Kit Schimandle, a former Cal Poly student, met her boyfriend during the first month of school, and by May they both decided it would be a good idea to live together the following year. By June, they had broken up but still remained friends, and for the next months, their relationship was on and off.
“I started dating someone else so it was really awkward, and then I brought a boy home and he got really pissed. I avoided it all fall quarter, but it was hard talking to my boyfriend with him around, and I didn’t want to move,” Schimandle said.
They put two beds in the room they shared in their Mustang Village apartment, but when the situation become too uncomfortable for Schimandle, she asked her parents to pay for the rest of her lease and moved into Poly Canyon.
“Now I don’t know why we both thought it was going to last,” she said. “We never didn’t get along, and that’s why we are still friends today, but we weren’t working together in a relationship.”
She said living together isn’t for everyone, and couples planning to move in together should have a back-up plan just in case things don’t work out.
After a couple chooses to break up, who gets the apartment becomes the next issue. McNamara Realty office manager Monica Guevara said they have rented several apartments to couples, and they have never had any difficulties with the partners trying to get out of their leases.
“Usually when that happens, they don’t get new roommates and they finish up the year. They are always aware of their lease terms so they don’t try to get out of it”, Guevara said. “It is life and not everyone stays together, but for the most part, we have had good experiences with couples, and no police have ever been involved.”
The number of cohabiting couples in 2007 was 6.4 million, a 22 percent increase from the previous year, according to USA Today. Also, the number of cohabiting couples made up 10 percent of all couples in the U.S., including married and engaged.
The data showed that half of the non-married couples now living together had never been married previously and were under the age of 30.
Despite statistics and research done by organizations like Columbia University that show only 26 percent of women and 19 percent of the men who have married the person with whom they were cohabiting, living together is something that many couples still consider.
After moving out and then back in with their families, Cal Poly journalism senior Alisha Axsom and her boyfriend Keith Santoianni were both ready to be on their own again.
“At least for me, I just really wanted to live on my own, and living with him was already like having a roommate, so it would be like living with a friend rather than someone random,” Axsom said.
They had been dating for a little over a year when they decided to live together. Santoianni said the idea came up casually, and despite having had a bad experience cohabiting with another girlfriend, he knew this time was going to be different. Axsom agreed.
“I was nervous at first ’cause I’d never lived with a boyfriend, but for our part it just felt natural just coming home, having him be there. It made it a lot easier to have our separate lives ’cause we knew we would be coming home to each other,” Axsom said.

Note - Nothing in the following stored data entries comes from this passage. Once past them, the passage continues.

Relaxed structures from a DFT study of interstitial H at the intrinsic stacking fault on (111) in Ge (Fd-3m)

They can include metastable forms, forms that only their symmetry keeps from distorting, and reference structures, such as a clean host or a free molecule. Many lattices were held, and may come from another functional. Learned potentials proposed many of the starting structures, and made any amorphous part.

A periodic cell with the fault and a point defect at one site (192 Ge and 1 H atoms, charge +1), relaxed in r2SCAN:
193
Lattice="12.0491 -6.9566 0 0 13.9131 0 0 0 26.2725" pbc="T T T"
Ge 9.972 3.409 -0.001
Ge 2.074 10.372 0.001
Ge 12.047 -6.551 0.127
Ge 6.022 -3.47 2.445
Ge 8.03 0.008 2.448
Ge 12.047 -0.002 2.446
Ge 6.024 3.487 2.445
Ge 4.016 6.965 2.448
Ge 12.047 -6.922 2.54
Ge 10.031 -3.463 2.453
Ge 4.023 0.011 2.452
Ge 2.015 3.493 2.452
Ge 10.046 3.477 2.457
Ge 8.022 6.968 2.451
Ge 2 10.434 2.459
Ge 8.028 -4.628 3.27
Ge 2.024 -1.155 3.269
Ge 6.027 -1.154 3.271
Ge 10.037 -1.148 3.273
Ge 4.019 2.328 3.271
Ge 8.028 2.326 3.27
Ge -0.001 2.369 3.303
Ge 2.01 5.809 3.272
Ge 6.02 5.802 3.271
Ge 10.023 5.801 3.268
Ge -0.001 9.269 3.273
Ge 4.019 9.283 3.27
Ge 8.03 -4.633 5.729
Ge 2.007 -1.158 5.731
Ge 6.024 -1.156 5.729
Ge 10.038 -1.153 5.731
Ge 4.017 2.324 5.729
Ge 8.032 2.323 5.729
Ge 2.009 5.803 5.731
Ge 6.023 5.801 5.729
Ge 10.04 5.798 5.73
Ge -0.001 9.277 5.732
Ge 4.015 9.28 5.729
Ge -0.001 2.337 5.755
Ge 10.038 -5.793 6.545
Ge 4.018 -2.315 6.546
Ge 8.032 -2.315 6.546
Ge 2.01 1.164 6.545
Ge 6.025 1.163 6.545
Ge 10.039 1.164 6.548
Ge 4.016 4.642 6.546
Ge 8.03 4.641 6.546
Ge 2.009 8.12 6.547
Ge 6.024 8.119 6.545
Ge -0.001 11.596 6.545
Ge -0.001 4.655 6.558
Ge 4.015 -2.318 9.002
Ge 8.031 -2.319 9.002
Ge 2.008 1.159 9.002
Ge 6.024 1.16 9.001
Ge 10.039 1.161 9.004
Ge -0.001 4.643 9.011
Ge 4.016 4.638 9.002
Ge 8.032 4.638 9.002
Ge 2.007 8.117 9.003
Ge 6.023 8.116 9.001
Ge 10.039 8.115 9.001
Ge -0.001 11.595 9.002
Ge 6.024 -3.478 9.821
Ge 10.04 -3.479 9.82
Ge 0 0 9.82
Ge 4.017 0 9.821
Ge 8.032 0 9.821
Ge 2.009 3.478 9.82
Ge 6.024 3.478 9.821
Ge 10.04 3.48 9.821
Ge 0 6.961 9.826
Ge 4.016 6.957 9.821
Ge 8.031 6.957 9.821
Ge 2.008 10.436 9.821
Ge 10.041 -3.482 12.295
Ge 4.018 -0.002 12.296
Ge 8.034 -0.002 12.296
Ge 2.01 3.475 12.295
Ge 6.026 3.476 12.296
Ge 10.042 3.477 12.296
Mo 0.268 2.433 4.399
Mo 7.955 3.102 4.389
Mo 5.316 3.786 4.402
Mo 2.691 4.464 4.371
Mo 0.035 5.154 4.397
Mo 7.709 5.818 4.38
Mo 5.07 6.511 4.375
Mo 2.437 7.193 4.366
Mo -0.214 7.861 4.371
Mo 2.19 9.905 4.359
Mo -0.453 10.585 4.391
Mo 4.378 0.076 6.493
Mo 6.256 7.54 6.536
Mo 1.705 0.735 6.631
Mo 9.406 1.407 6.637
Mo 6.752 2.098 6.63
Mo 4.117 2.773 6.611
Mo 1.502 3.434 6.572
Mo 9.139 4.12 6.614
Mo 6.499 4.819 6.642
Mo 3.857 5.507 6.614
Mo 1.247 6.152 6.62
Mo 8.899 6.858 6.617
Mo 3.641 8.191 6.609
Mo 1 8.857 6.593
Mo 8.685 9.58 6.605
Mo 6.052 10.237 6.575
Mo 5.587 1.054 8.697
Mo 3 1.621 8.723
Mo -0.004 5.004 8.66
Mo -0.171 7.927 8.708
Mo 4.783 9.369 8.703
Mo 2.234 9.899 8.673
Mo 8.224 0.494 8.766
Mo 0.201 2.515 8.83
Mo 7.871 3.075 8.832
Mo 2.6 4.323 8.823
Mo 7.778 5.928 8.768
Mo 5.103 6.563 8.807
Mo 7.432 8.515 8.838
Mo 5.258 3.943 8.889
Mo 2.421 7.099 8.941
Mo -0.466 10.403 8.919
O 1.881 2.71 9.947
O 5.758 8.213 9.933
O 9.84 0.971 10.283
O 9.296 5.757 10.273
O 6.636 3.444 10.53
O 3.787 6.746 10.503
O 0.94 7.416 10.731
Si 1.192 9.175 10.712
Si 4.242 5.209 10.909
Si 8.508 8.832 11.012
O 2.837 4.656 11.538
Si -0.268 6.5 11.492
Si 9.667 0.727 11.906
Si 6.613 4.088 12.034
O 8.14 10.091 12.027
O 5.374 5.12 12.122
O 9.096 7.664 12.075
O 1.242 9.456 12.31
O 8.168 4.551 12.429
O 0.447 5.403 12.423
O 8.812 1.903 12.582
O 0.733 0.788 12.672
Si 1.843 4.65 12.782
O 3.686 9.803 13.116
O 1.694 3.113 13.236
O 6.65 3.013 13.302
Si 8.296 3.203 13.396
F 6.089 8.804 13.414
Si 2.13 9.973 13.541
Si 1.534 1.606 13.791
O 2.84 0.66 13.972
O 2.452 5.479 14.009
Si 4.855 9.407 14.157
O 9.137 3.476 14.745
O 1.809 8.996 14.802
O 5.274 10.769 14.903
O 0.781 1.801 15.22
O 4.282 8.288 15.176
O 5.38 2.394 15.58
Si 2.36 5.241 15.6
Si 10.327 3.102 15.824
Si 2.802 8.234 15.844
Si 6.205 1.055 15.999
O 1.038 4.353 15.991
O 3.734 4.495 15.998
O 2.304 6.738 16.213
O 7.741 1.402 16.335
Si 4.937 3.604 16.563
O 6.284 4.452 16.947
O 2.845 9.089 17.208
O 9.692 2.693 17.274
O 5.535 0.565 17.388
O 5.198 6.772 17.506
Si 8.654 1.484 17.664
O 0.381 9.654 17.821
O 9.425 0.087 17.864
O 4.372 2.939 17.926
Si 6.38 5.695 17.982
O 3.099 0.68 18.172
O 7.928 6.158 18.184
Si 1.913 9.948 18.191
Si 4.524 1.401 18.357
Si 9.402 9.975 18.707
O 8.675 8.554 18.95
O 7.747 1.671 19.012
Si 4.435 6.598 18.969
O 2.873 6.147 19.066
O 0.18 6.611 19.158
Si 8.911 6.977 19.22
O 5.568 5.464 19.42
O 4.651 7.982 19.73
O 2.301 9.523 19.675
O 5.192 1.357 19.824
Si 1.545 6.303 20.028
Si 6.749 1.017 20.133
O -0.461 10.696 20.087
O 5.885 10.273 20.264
O 8.396 6.665 20.711
O 1.291 4.973 20.9
Si 5.193 8.947 20.889
O 1.901 7.44 21.121
Si 2.322 8.999 21.185
O 7.122 1.663 21.554
O 6.352 8.178 21.702
Si -0.212 10.553 21.685
O 3.834 9.249 21.759
Si 7.458 7.012 21.962
O 1.164 9.759 22.004
O 8.764 9.815 22.202
O 0.928 1.092 22.436
Si 1.191 4.433 22.418
O 6.717 5.672 22.413
O 10.18 3.499 22.509
O 2.428 3.381 22.692
Si 7.385 1.547 23.123
O 4.823 4.219 23.179
O 8.369 7.489 23.214
Si 10.318 2.081 23.293
O 8.934 1.259 23.447
O 1.25 5.572 23.557
Si 8.455 9.052 23.597
Si 5.767 5.419 23.674
O 7.125 2.978 23.793
Si 3.54 3.523 23.842
O 6.458 0.446 23.852
O 4.901 6.712 24.061
O 7.11 9.398 24.428
O 9.774 9.39 24.473
O 4.008 2.208 24.674
O 4.404 9.118 24.749
O 0.507 2.45 24.79
Si 5.704 10.084 24.879
O 3.022 4.497 25.019
O 6.631 5.085 25.032
Si 1.846 5.62 25.146
O 2.51 7.163 25.086
Si 4.086 7.581 25.144
Si 7.172 3.585 25.268
O 0.417 4.968 25.837
O 8.624 3.419 25.959
Si 10.049 9.267 26.034
Si 10.336 3.335 26.085
O 6.089 2.772 26.216
Si 4.403 2.313 26.272
O 5.79 10.514 26.447
O 9.687 7.785 26.601
O 1.134 9.858 26.561
O 4.665 7.396 26.69
O 8.897 10.127 26.892
O 2.362 5.642 27.041
Mo 6.207 0.933 28.119
Mo 5.406 9.178 28.134
Mo 0.686 5.045 28.177
Mo 5.766 6.376 28.239
Mo 8.161 8.456 28.186
Mo 2.718 9.759 28.222
Mo 0.879 2.394 28.293
Mo 3.353 4.288 28.257
Mo 3.05 7.204 28.262

A periodic cell (Mo80O88Si42), relaxed in r2SCAN:
210
Lattice="10.3305 0 0 -0.961 10.8722 0 0.6395 -0.0669 28.3016" pbc="T T T"
Mo 0.189 2.492 0.032
Mo 5.231 3.847 0.041
Mo 2.659 4.377 0.001
Mo -0.475 10.794 0.043
Mo 8.168 0.499 0.095
Mo 2.927 1.772 0.122
Mo 7.933 3.119 0.06
Mo 7.609 5.865 0.147
Mo -0.266 7.72 0.146
Mo 4.332 0.047 2.133
Mo 6.181 7.581 2.138
Mo 5.963 10.28 2.116
Mo 1.64 0.773 2.24
Mo 9.318 1.419 2.228
Mo 6.68 2.131 2.195
Mo 4.1 2.797 2.206
Mo 1.402 3.495 2.199
Mo 9.096 4.142 2.232
Mo 6.465 4.844 2.208
Mo 3.808 5.529 2.153
Mo 1.173 6.174 2.22
Mo 8.864 6.855 2.201
Mo 3.571 8.223 2.182
Mo 0.941 8.93 2.183
Mo 8.625 9.568 2.163
Mo 8.123 0.426 4.401
Mo 5.498 1.086 4.404
Mo 2.851 1.764 4.415
Mo 7.888 3.142 4.436
Mo 2.611 4.493 4.42
Mo 7.642 5.858 4.448
Mo 5.008 6.531 4.417
Mo 2.371 7.226 4.423
Mo -0.279 7.894 4.435
Mo 7.403 8.578 4.404
Mo 4.765 9.249 4.38
Mo 2.123 9.934 4.402
Mo -0.511 10.607 4.435
Mo 0.193 2.468 4.462
Mo 5.25 3.82 4.45
Mo -0.033 5.192 4.462
Mo 4.313 0.086 6.589
Mo 9.338 1.465 6.643
Mo 1.42 3.478 6.636
Mo 6.186 7.593 6.628
Mo 3.535 8.224 6.628
Mo 0.917 8.892 6.646
Mo 5.963 10.264 6.643
Mo 1.621 0.763 6.668
Mo 6.678 2.13 6.685
Mo 4.019 2.814 6.658
Mo 9.062 4.172 6.705
Mo 6.436 4.836 6.681
Mo 3.77 5.542 6.653
Mo 1.159 6.182 6.708
Mo 8.815 6.911 6.71
Mo 8.576 9.628 6.679
Mo 5.383 1.14 8.722
Mo 5.025 6.577 8.74
Mo 2.896 1.688 8.769
Mo -0.099 5.07 8.769
Mo -0.299 8.025 8.82
Mo 4.756 9.346 8.82
Mo 2.143 9.917 8.765
Mo 8.111 0.524 8.864
Mo 0.11 2.546 8.88
Mo 7.79 3.053 8.865
Mo 5.177 3.977 8.934
Mo 2.541 4.388 8.935
Mo 7.607 6.061 8.894
Mo 2.422 7.252 8.936
Mo -0.524 10.502 8.86
Mo 7.364 8.563 9.041
O 1.777 2.769 10.016
O 6.164 10.047 10.045
O 9.797 0.899 10.305
O 9.092 5.801 10.352
O 6.639 3.619 10.534
O 3.964 6.995 10.544
Si 1.16 9.134 10.812
Si 4.245 5.396 10.915
O 0.508 7.546 10.909
O 2.698 4.941 11.332
Si 9.724 6.523 11.674
Si 7.567 8.63 11.836
Si 9.701 0.717 11.942
Si 6.59 4.165 12.069
O 5.286 5.127 12.186
O 8.136 10.145 12.24
O 0.325 5.42 12.434
O 8.682 7.496 12.439
O 1.338 9.447 12.386
O 8.947 2.017 12.538
O 8.126 4.675 12.501
O 0.83 0.789 12.583
Si 1.778 4.723 12.644
O 6.263 8.626 12.911
O 1.791 3.152 13.02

When asked if the couple had had any problems since moving in, she said while they have argued, they are no different from any other couple. Santoianni said the biggest conflict the couple has faced was just deciding where to live.
“I grew up in Morro Bay and she grew up in Los Osos, and I hated Los Osos, but we moved to Los Osos,” Santoianni said.
Now as the couple prepares to move into a new apartment in Morro Bay, Santoianni said living with Axsom has worked out better than he had imagined. He added, “I wouldn’t see it any other way.”